Start of SUPPLIED PASSAGE

Economic modelling in late 2010 indicated a pre-tax project NPV of
$650 million at a nickel price of $8/lb, with an estimated average cash cost of
$3.37/lb nickel. The model was based on throughput of 3 million tonnes per year for 26 years with processing by atmospheric
tank leaching to a mixed hydroxide intermediate product, requiring estimated
initial capital expenditure of $600M and yielding life of mine earnings of
$8.2bn at $8/lb nickel. The mining schedule was derived from Whittle optimisations of block models of an October 2010 inferred
mineral resources. The financial models will be progressively improved as the
feasibility study progresses.
Mineral resources are
currently 98.6 million tonnes grading 0.93% nickel
and 0.02% cobalt, of which 46.2 million tonnes are in
the JORC indicated category and the remainder in the JORC inferred category.
The Company believes that further drilling will increase the total resource by
up to 10Mt.
The Dutwa
project consists of two nickel laterite deposits
which form the caps of two ridges about 7km apart. The current JORC mineral
resources, at a 0.43% nickel equivalent cut-off, are 98.6Mt grading 0.93%
nickel and 0.02% cobalt, containing in total 948,000 tonnes
nickel metal equivalent. Of this, about half is now in the indicated category
and half in the inferred. Because the deposits are at the surface, mining will
be straightforward and strip ratios very low. The Ni equivalent grade (NiEq) is calculated using the following formula:
NiEq = Ni + [ Co * (RCo/RNi) * (PCo/PNi) ] = Ni + (Co * 1.32)
using metal prices (P) of
$10/pound Ni and $17/pound Co, and metal recovery factors (R) of 90% for Ni and
70% for Co, derived from metallurgical test work conducted by African Eagle.
The Company believes that
the resources can be increased by another 8Mt to 10Mt with further drilling.
There is also future upside at Zanzui, 50km to the
south, where the Company is evaluating another significant nickel laterite resource, and at Nyawa,
15km west of Dutwa.
Metallurgical tests have
shown that the nickel ores are unusually easy to process, giving good
recoveries from heap or tank leaching at atmospheric pressure, with no need for
costly high pressure acid leach (HPAL).
African Eagle currently
holds a 90% interest in the eastern Wamangola
deposit, which hosts approximately 60% of the total Dutwa
resource, with an option to acquire 100%. The smaller western Ngasamo deposit is subject to a joint venture between
African Eagle and the SAFINA Group of the Czech Republic under which African
Eagle is in the process of earning an interest of between 50% and 75% by
conducting and funding evaluation work there.
On completion of the
feasibility study covering both deposits, African Eagle's own interest in Wamangola, together with the two companies' respective
joint venture interests in Ngasamo will be converted
into equity in the mining company formed to develop and operate the combined
project. African Eagle estimates that it will then hold about 76% of the
equity.
About African Eagle
Since discovering a major
nickel oxide deposit at Dutwa in Tanzania, African
Eagle is in transition from an explorer into a nickel company. The Company
completed a positive scoping study on the Dutwa
deposit in July 2009 and is now working towards a feasibility study.
In addition to Dutwa, African Eagle is also evaluating a second promising
nickel oxide at Zanzui, which is located 60 km from Dutwa. The Company holds a 49% interest in the Mkushi Copper Mines joint venture in Zambia, for which a
draft feasibility study was completed in Q4 2008. It also holds a half million
ounce gold resource at the Miyabi project in
Tanzania, and a portfolio of gold and base metal exploration assets, including
two projects in the Zambian Copperbelt.

End of SUPPLIED PASSAGE

_PROBLEMS TO SOLVE_
[A] Decide whether each of these statements agrees with the passage on the Dutwa nickel project, answering yes or no and quoting the words that settle it: (i) Strip ratios at the deposits will be high. (ii) Nyawa is situated 15km to the west of Dutwa. (iii) The draft feasibility study for the Mkushi Copper Mines joint venture was completed in Q2 2009.
[B] According to the passage on the Dutwa nickel project, what metal recovery factor is used for cobalt in calculating the Ni equivalent grade?

Start of RECORD EXCERPTS

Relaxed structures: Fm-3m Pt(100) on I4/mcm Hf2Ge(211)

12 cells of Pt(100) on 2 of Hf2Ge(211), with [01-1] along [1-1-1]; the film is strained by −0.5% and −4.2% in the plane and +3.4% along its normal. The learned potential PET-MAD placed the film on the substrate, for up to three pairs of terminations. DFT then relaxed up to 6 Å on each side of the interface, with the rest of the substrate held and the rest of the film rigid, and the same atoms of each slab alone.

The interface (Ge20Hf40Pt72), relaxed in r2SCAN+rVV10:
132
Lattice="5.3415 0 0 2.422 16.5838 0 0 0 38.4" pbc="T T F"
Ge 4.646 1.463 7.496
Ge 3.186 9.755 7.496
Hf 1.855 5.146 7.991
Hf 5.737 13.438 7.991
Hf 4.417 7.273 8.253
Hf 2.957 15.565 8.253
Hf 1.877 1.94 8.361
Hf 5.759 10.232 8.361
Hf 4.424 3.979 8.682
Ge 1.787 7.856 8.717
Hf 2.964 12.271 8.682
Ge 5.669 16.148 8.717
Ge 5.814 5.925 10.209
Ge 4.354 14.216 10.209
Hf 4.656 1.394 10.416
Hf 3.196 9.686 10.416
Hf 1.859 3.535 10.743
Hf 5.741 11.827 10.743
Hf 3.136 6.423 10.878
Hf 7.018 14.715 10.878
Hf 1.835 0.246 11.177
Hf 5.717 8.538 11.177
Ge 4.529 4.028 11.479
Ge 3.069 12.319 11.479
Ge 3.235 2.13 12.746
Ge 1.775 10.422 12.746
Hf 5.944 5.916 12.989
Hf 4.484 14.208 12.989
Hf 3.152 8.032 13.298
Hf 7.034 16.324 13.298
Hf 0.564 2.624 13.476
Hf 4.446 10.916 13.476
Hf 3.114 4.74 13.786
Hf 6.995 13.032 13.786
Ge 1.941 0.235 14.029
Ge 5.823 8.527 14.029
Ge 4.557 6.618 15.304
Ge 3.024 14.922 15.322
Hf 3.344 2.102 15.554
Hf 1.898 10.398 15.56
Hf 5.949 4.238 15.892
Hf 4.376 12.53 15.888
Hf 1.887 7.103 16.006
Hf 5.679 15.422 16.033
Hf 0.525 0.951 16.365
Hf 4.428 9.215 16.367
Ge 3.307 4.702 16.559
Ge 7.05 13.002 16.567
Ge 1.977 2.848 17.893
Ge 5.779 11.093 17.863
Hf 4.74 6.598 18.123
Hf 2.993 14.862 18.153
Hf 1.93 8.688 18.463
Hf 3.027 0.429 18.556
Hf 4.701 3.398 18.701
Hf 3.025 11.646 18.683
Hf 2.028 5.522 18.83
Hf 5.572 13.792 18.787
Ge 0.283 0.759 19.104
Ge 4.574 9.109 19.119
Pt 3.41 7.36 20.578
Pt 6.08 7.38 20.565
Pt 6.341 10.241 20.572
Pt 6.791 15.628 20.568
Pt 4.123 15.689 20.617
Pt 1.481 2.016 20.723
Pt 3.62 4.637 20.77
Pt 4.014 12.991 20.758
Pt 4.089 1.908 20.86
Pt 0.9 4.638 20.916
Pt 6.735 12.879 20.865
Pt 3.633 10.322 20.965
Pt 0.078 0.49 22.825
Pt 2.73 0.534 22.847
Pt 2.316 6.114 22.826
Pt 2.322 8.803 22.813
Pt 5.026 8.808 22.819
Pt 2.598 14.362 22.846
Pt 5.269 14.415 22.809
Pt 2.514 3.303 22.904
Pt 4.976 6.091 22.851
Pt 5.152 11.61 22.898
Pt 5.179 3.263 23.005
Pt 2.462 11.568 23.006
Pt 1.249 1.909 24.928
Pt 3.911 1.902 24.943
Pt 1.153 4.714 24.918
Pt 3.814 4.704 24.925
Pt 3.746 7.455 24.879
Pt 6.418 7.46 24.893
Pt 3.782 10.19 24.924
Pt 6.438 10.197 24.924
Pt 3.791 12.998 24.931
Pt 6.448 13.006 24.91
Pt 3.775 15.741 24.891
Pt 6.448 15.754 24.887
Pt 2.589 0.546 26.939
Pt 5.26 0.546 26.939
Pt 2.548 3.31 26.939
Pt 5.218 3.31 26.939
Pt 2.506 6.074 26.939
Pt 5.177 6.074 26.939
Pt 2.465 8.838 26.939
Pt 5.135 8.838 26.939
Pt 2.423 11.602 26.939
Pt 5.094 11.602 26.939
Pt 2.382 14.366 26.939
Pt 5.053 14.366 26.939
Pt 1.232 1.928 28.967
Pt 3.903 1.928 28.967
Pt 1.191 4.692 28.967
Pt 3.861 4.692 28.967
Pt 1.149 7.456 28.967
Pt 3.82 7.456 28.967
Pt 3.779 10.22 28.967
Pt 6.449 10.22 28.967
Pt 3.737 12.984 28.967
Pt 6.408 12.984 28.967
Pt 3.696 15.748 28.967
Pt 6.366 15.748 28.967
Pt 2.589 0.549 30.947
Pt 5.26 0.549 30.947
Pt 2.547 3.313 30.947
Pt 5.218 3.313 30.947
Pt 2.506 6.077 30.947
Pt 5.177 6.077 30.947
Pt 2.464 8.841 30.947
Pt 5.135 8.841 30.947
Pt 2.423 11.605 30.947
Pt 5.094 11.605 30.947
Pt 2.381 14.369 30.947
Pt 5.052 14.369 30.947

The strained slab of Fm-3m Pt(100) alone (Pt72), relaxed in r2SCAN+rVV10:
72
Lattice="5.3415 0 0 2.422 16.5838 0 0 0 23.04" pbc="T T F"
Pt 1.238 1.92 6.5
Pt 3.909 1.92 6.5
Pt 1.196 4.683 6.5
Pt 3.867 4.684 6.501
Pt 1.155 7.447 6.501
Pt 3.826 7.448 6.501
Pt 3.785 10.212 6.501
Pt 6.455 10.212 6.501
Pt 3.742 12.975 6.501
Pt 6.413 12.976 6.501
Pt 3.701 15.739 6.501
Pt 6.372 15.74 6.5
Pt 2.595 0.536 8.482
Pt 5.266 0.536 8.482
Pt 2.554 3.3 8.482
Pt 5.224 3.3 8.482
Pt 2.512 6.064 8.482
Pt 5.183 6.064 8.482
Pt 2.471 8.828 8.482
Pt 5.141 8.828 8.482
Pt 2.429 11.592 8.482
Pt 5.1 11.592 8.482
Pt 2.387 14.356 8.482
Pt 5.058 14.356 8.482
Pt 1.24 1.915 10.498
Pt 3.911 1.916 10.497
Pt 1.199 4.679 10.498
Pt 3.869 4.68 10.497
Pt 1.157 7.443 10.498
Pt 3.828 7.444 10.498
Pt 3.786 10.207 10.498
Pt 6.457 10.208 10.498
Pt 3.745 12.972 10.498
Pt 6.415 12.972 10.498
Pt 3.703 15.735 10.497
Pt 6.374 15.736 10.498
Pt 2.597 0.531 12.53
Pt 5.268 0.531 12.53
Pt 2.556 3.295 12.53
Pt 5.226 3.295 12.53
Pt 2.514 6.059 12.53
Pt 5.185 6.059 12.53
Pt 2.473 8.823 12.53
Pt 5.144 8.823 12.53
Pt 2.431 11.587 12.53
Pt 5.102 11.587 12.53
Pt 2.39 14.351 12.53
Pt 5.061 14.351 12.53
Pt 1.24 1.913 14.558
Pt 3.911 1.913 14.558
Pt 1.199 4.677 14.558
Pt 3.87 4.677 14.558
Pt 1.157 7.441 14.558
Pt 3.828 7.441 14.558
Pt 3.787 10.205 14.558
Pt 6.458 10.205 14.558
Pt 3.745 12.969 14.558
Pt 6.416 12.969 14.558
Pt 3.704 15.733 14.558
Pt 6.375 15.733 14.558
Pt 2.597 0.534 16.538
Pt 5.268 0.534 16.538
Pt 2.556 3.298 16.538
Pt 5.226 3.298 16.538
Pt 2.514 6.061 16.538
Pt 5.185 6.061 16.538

End of RECORD EXCERPTS

_OUTPUTS IN ORDER_
[A] (i) No: "strip ratios very low". (ii) Yes: "15km west of Dutwa". (iii) No: "completed in Q4 2008".

[B] 70%